What to produce:
Use the book overview about reporter Jimmy Spacone to answer these questions.
1. Which true-crime book by Truman Capote is named?
2. What color was the smoke that the television set puffed out?
3. Aboard which ship was Steve McQueen's "little Chinese coolie boy"?

Document section:
- - - -

What if Truman Capote's classic true-crime book, IN COLD BLOOD, had gotten it all wrong? That is what Queens, New York, reporter Jimmy Spacone tries to find out--not realizing that this pursuit of the truth could either sanctify or crucify him.
Jim gives an overview of the book:
When the television set puffed out a gray cloud of smoke and went black, he went to the movies. But every picture was about him. It was Jimmy Spacone trapped along with the Hombre and the innocents in that slat-board cabin on top of the desert knoll, with Richard Boone sneering ugly and telling they were all going to die from the heat of his bullets. And Jimmy did die from bullet wounds, after FBI Agent Purvis blasted him and Bonnie and Clyde all to hell in the back seat of their Model T because Michael J. Pollard’s dad had ratted them out. And he never got a chance to screw the beautiful Bonnie, even thought Clyde didn’t seem to want to, and she seemed so willing all the time. And Jimmy hurled insults back and forth with Liz and Dick and Virginia Woolf—he was the only sober one there—and Steve McQueen stayed as cool as ever but you could tell that he felt bad for Jimmy, his little Chinese coolie boy aboard the Sand Pueblo, when the thugs hung him up by his wrists and kept cutting slices across his chest until his guts fell out.

- - - -

Given information:

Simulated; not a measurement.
{"formula": "FeF3", "space_group": "C2/m", "property": "band gap", "method": {"name": "HSE06, without phonons or spin–orbit coupling", "program": "dft", "known_error": "In our tests on 44 magnetic insulators of 3d metals, HSE06 missed the measured gap, mostly an edge of absorption, by 0.7 eV on average, and was usually too wide."}, "notes": ["HSE06's band edges were sought on its k-mesh, at points where the ground state's bands lie at or near their edges, and where its own levels pointed to a narrower gap. So a place that symmetry doesn't fix is usually taken from those bands, and is only rough.", "Excitations within a partly filled d shell can absorb light far below this gap.", "Coordinates of k are in the reciprocal axes of the conventional cell.", "The remaining notes are on the crystal's structure and ground state.", "r²SCAN+U+rVV10 can choose the wrong magnetic order, or give one to a crystal that really has none."], "values": {"band_gap_eV": 5.13, "gap_type": "indirect", "valence_top_at": "near k = (0.24, 1, −0.23)", "conduction_bottom_at": "zone-boundary point k = (0, 0, 0.5)", "least_direct_gap_eV": 5.18, "least_direct_gap_at": "near k = (0.21, 0.04, −0.44)", "sizes_of_the_largest_moments_within_atomic_spheres_μB": {"Fe": 4.12}}, "measured": ["Measured on FeF3 (Fd-3m): ordered moment 3.32 μB (for Fe, by neutron scattering).", "Measured on FeF3 (pyrochlore, Fd-3m): ordered moment 3.32 μB (for Fe, neutron diffraction)."], "structure": {"cell": {"a": 5.285, "b": 9.118, "c": 4.707, "beta": 111.55}, "sites": [["Fe", "4g", 0, 0.1664, 0], ["F", "4i", 0.1968, 0, 0.238], ["F", "8j", 0.2361, 0.1876, 0.7673]], "relaxed_in": "r²SCAN+U+rVV10 (U = 2.5 eV on Fe)", "starting_structure": "a calculated one from the Open Quantum Materials Database"}, "ground_state": {"method": "r²SCAN+U+rVV10", "program": "dft", "energy_above_hull_meV_per_atom": 120, "band_gap_eV": 3.79, "magnetic_order": "antiferromagnetic"}, "notes_on_the_results": {"notes": ["The remaining notes are on the crystal's structure and ground state.", "The crystal lies 120 meV per atom above another structure of this formula, a measured one (COD 1000476) in space group R-3c."]}, "run_times": {"this_property": ["HSE06 single point with band energies (8 atoms, 48 k-points, bands at 2 k-points, spin-polarised): 28 s on 16 vCPUs (Intel Xeon)."]}}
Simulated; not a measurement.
{"formula": "CaZn12", "space_group": "I4/mmm", "property": "Bader charges", "method": {"name": "r²SCAN, with Bader's analysis of the density", "program": "our DFT code", "known_error": "In our tests on over 100 crystals, our DFT code's and VASP's mean charges of an element differed by 0.01 e in the median, and by about 0.3 e at most, in perchlorates, where our DFT code's match a calculation with all the electrons."}, "notes": ["Sites are numbered by element in the order of the structure's list, and are given only where an element's atoms differ by 0.05 e or more.", "A Bader charge is not an oxidation state: in a salt it's usually smaller, and in an alloy it also counts how the atoms share the space.", "Our own script averages the atoms' charges, and gives any maximum of the density on a bond between two like atoms of a non-metal or metalloid to those atoms.", "Electrons between the atoms, as in an electride, count as an atom's unless the density has a maximum there."], "structure": {"cell": {"a": 8.84, "c": 5.106}, "sites": [["Ca", "2a", 0, 0, 0], ["Zn", "8f", 0.25, 0.25, 0.25], ["Zn", "8i", 0.355, 0, 0], ["Zn", "8j", 0.2786, 0.5, 0]], "relaxed_in": "r²SCAN", "starting_structure": "a calculated one, made by putting other elements into a structure from the Materials Project or the Crystallography Open Database and relaxing it with the learned potential PET-OMat"}, "values": {"mean_charges_e": {"Ca": 1.34, "Zn": -0.11}, "charges_of_unlike_sites_e": {"Zn1": -0.14, "Zn2": -0.05, "Zn3": -0.15}, "mean_basin_volumes_Å3": {"Ca": 13.7, "Zn": 15.5}}, "ground_state": {"method": "r²SCAN", "program": "our DFT code", "energy_above_hull_meV_per_atom": 46, "magnetic_order": "none"}, "run_times": {"this_property": ["Our DFT code, r²SCAN single point with Bader charges (13 atoms, 500 k-points): 38 s on 4 vCPUs (AMD EPYC)."]}}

- - - -

Solution to this exercise:
1. IN COLD BLOOD.
2. Gray.
3. The Sand Pueblo.